Format: Perfect-bound book, 210 pages
Publication date: February 2009
Status: In stock

Contents

Preface
Chapter 1: Valuation Models
Chapter 2: Expected Term
Chapter 3: Volatility Estimation
Chapter 4: Expense Recognition for Market and Performance Awards
Chapter 5: Underwater Option Exchanges: Baseline Theory and Implementation Approaches
Index

Excerpts

From Chapter 5, "Underwater Option Exchanges: Baseline Theory and Implementation Approaches"

Table 5-4 illustrates how an exchange ratio not based on a formal valuation methodology can give rise to incremental cost. First consider columns E, F and G, representing the stock price on the date in which the exchange ratio is solidified, the value of the underwater options on this date, and the resulting exchange ratio, respectively. As noted, Column F (value on which exchange ratio is based) may or may not be developed using formal valuation techniques. Column K shows the number of restricted stock units exchanged for underwater options based on this exchange ratio.

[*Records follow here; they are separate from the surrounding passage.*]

Calculated properties

formula; symmetry; functional; result
Co5Ni3; Cmmm; r2SCAN meta-GGA; "nearest-neighbour spacing d(Ni–Ni) 2.43 angstrom; nearest-neighbour spacing d(Co–Co) 2.45 angstrom"
CuPdP2O7; C2; r2SCAN+U; "minimum P–O interatomic distance 1.49 angstrom; minimum Cu–O interatomic distance 1.89 angstrom; minimum Pd–O interatomic distance 2.02 angstrom"
C20H30MnN16O4S2; P-1; r2SCAN+rVV10; "minimum C–H interatomic distance 1.08 angstrom; minimum C–N interatomic distance 1.18 angstrom; minimum O–N interatomic distance 1.22 angstrom; minimum C–S interatomic distance 1.62 angstrom; minimum Mn–N interatomic distance 2.16 angstrom"
Fe4Pd2Pt3; C2/m; r2SCAN meta-GGA; "nearest-neighbour spacing d(Fe–Fe) 2.57 angstrom; minimum Fe–Pt interatomic distance 2.58 angstrom; minimum Fe–Pd interatomic distance 2.59 angstrom"
Pt5SiSb; P4/mmm; r2SCAN meta-GGA; "minimum Pt–Si interatomic distance 2.45 angstrom; minimum Pt–Sb interatomic distance 2.80 angstrom"
Ir2MoAl; P4/mmm; r2SCAN meta-GGA; "minimum Ir–Al interatomic distance 2.58 angstrom; minimum Ir–Mo interatomic distance 2.75 angstrom"
C15H19ClO3; P-1; r2SCAN+rVV10; "minimum C–H interatomic distance 1.08 angstrom; minimum C–O interatomic distance 1.21 angstrom; nearest-neighbour spacing d(C–C) 1.38 angstrom; minimum C–Cl interatomic distance 1.73 angstrom"
KCu2OsBr8; P-1; r2SCAN+U+rVV10; "minimum Cu–Br interatomic distance 2.37 angstrom; minimum Os–Br interatomic distance 2.45 angstrom; minimum K–Br interatomic distance 3.30 angstrom"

Then consider columns H, I, and J, representing the stock price on the modification date, fair value on the modification date, and ratio between these two values, respectively. The exchange ratio is based on a valuation that assigns a higher value to the underwater options than that used in the valuation performed on the modification date. While it may be tempting to attribute this to changes in the stock price between the dates in which the valuations were performed (the stock prices did change), it would not be correct because the stock price actually climbed between the dates the exchange ratio was solidified and the modification was completed.

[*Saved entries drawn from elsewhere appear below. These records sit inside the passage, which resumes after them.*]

Calculated properties

[r2SCAN+D3(BJ)] anhydrous lithium hydroxide in P4/nmm, No. 129, +2% biaxial strain parallel to (001): hole effective mass (harmonic mean over directions) = 1.862 mₑ, strain energy per atom = 1.672 meV atom⁻¹, average in-plane stress (tensile positive) = 1.760 GPa
[DFT-r2SCAN] Zn2CdMg3Te6 in Pm, No. 6: hole effective mass (harmonic mean over directions) = 0.335 mₑ
[GLLB-SC] matlockite-type SrFCl (remark: doubtful): hole effective mass (harmonic mean over directions) = 1.858 mₑ
[DFT-PBE] ScLaMgO4 in I4mm, No. 107: hole effective mass (harmonic mean over directions) = 2.375 mₑ
[optB86b-vdW] Hf2ScNaO6 in I-42m, No. 121, under 16 GPa pressure: hole effective mass (harmonic mean over directions) = 1.201 mₑ
[DFT-PBE] NaBiS2 in R-3m, +1.6% biaxial strain in the (0001) plane: hole effective mass (harmonic mean over directions) = 0.848 mₑ, strain energy per atom = 3.301 meV atom⁻¹, average in-plane stress (tensile positive) = 1.414 GPa
[DFT-r2SCAN] Na2GeO3 in Cmc21, +3% biaxial strain in the (001) plane, other dimensions held (remark: doubtful): hole effective mass (harmonic mean over directions) = 3.483 mₑ
[DFT-r2SCAN] defect chalcopyrite zinc gallium sulfide, under uniaxial strain of +1% in the [100] direction, other dimensions fixed: hole effective mass (harmonic mean over directions) = 0.495 mₑ, strain energy per atom = 0.386 meV atom⁻¹, axial stress under uniaxial loading (tensile positive) = 0.758 GPa
[DFT-PBEsol] hafnium zirconate in Pc, No. 7, -2% biaxial strain parallel to (100) (remark: doubtful): hole effective mass (harmonic mean over directions) = 2.696 mₑ
[LAK] Cd2PbTe3 in P3m1, No. 156: hole effective mass (harmonic mean over directions) = 0.638 mₑ
[DFT-PBEsol] TiHfSrBaO6 in P4/nmm, No. 129, -1.5% biaxial strain parallel to (001) (remark: doubtful): hole effective mass (harmonic mean over directions) = 1.279 mₑ
[DFT-PBE] Ge3Si3N8 in R-3m, No. 166, (0001) in-plane biaxial strain of +1.5%, no out-of-plane cell relaxation: hole effective mass (harmonic mean over directions) = 0.660 mₑ, average in-plane stress (tensile positive) = 9.661 GPa
[DFT-PBEsol] ZrSi2N4 in R3m, No. 160 (remark: doubtful): hole effective mass (harmonic mean over directions) = 0.930 mₑ
[DFT-r2SCAN] OsTiTe in F-43m, No. 216: hole effective mass (harmonic mean over directions) = 0.435 mₑ, shear modulus (VRH average) = 69.18 GPa, VRH Young's modulus = 183.0 GPa, elastic stiffness coefficient c11 = 262.2 GPa, elastic stiffness coefficient c12 = 126.7 GPa
[DFT-PBE] Al5PAs4 in I-4m2, No. 119: hole effective mass (harmonic mean over directions) = 0.251 mₑ
[DFT-PBE] ditantalum pentoxide in Pmmn, No. 59, +1.5% axial strain in the [001] direction: hole effective mass (harmonic mean over directions) = 2.295 mₑ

This particular pattern results in significant incremental cost because far more RSUs are given to employees than the value of the underwater options as determined using a formal valuation technique. Column L presents the before value, equal to the value of the underwater options exchanged times their fair value on the modification date. Column M presents the after value, equal to the value of the restricted stock units times the number given in exchange for the underwater options.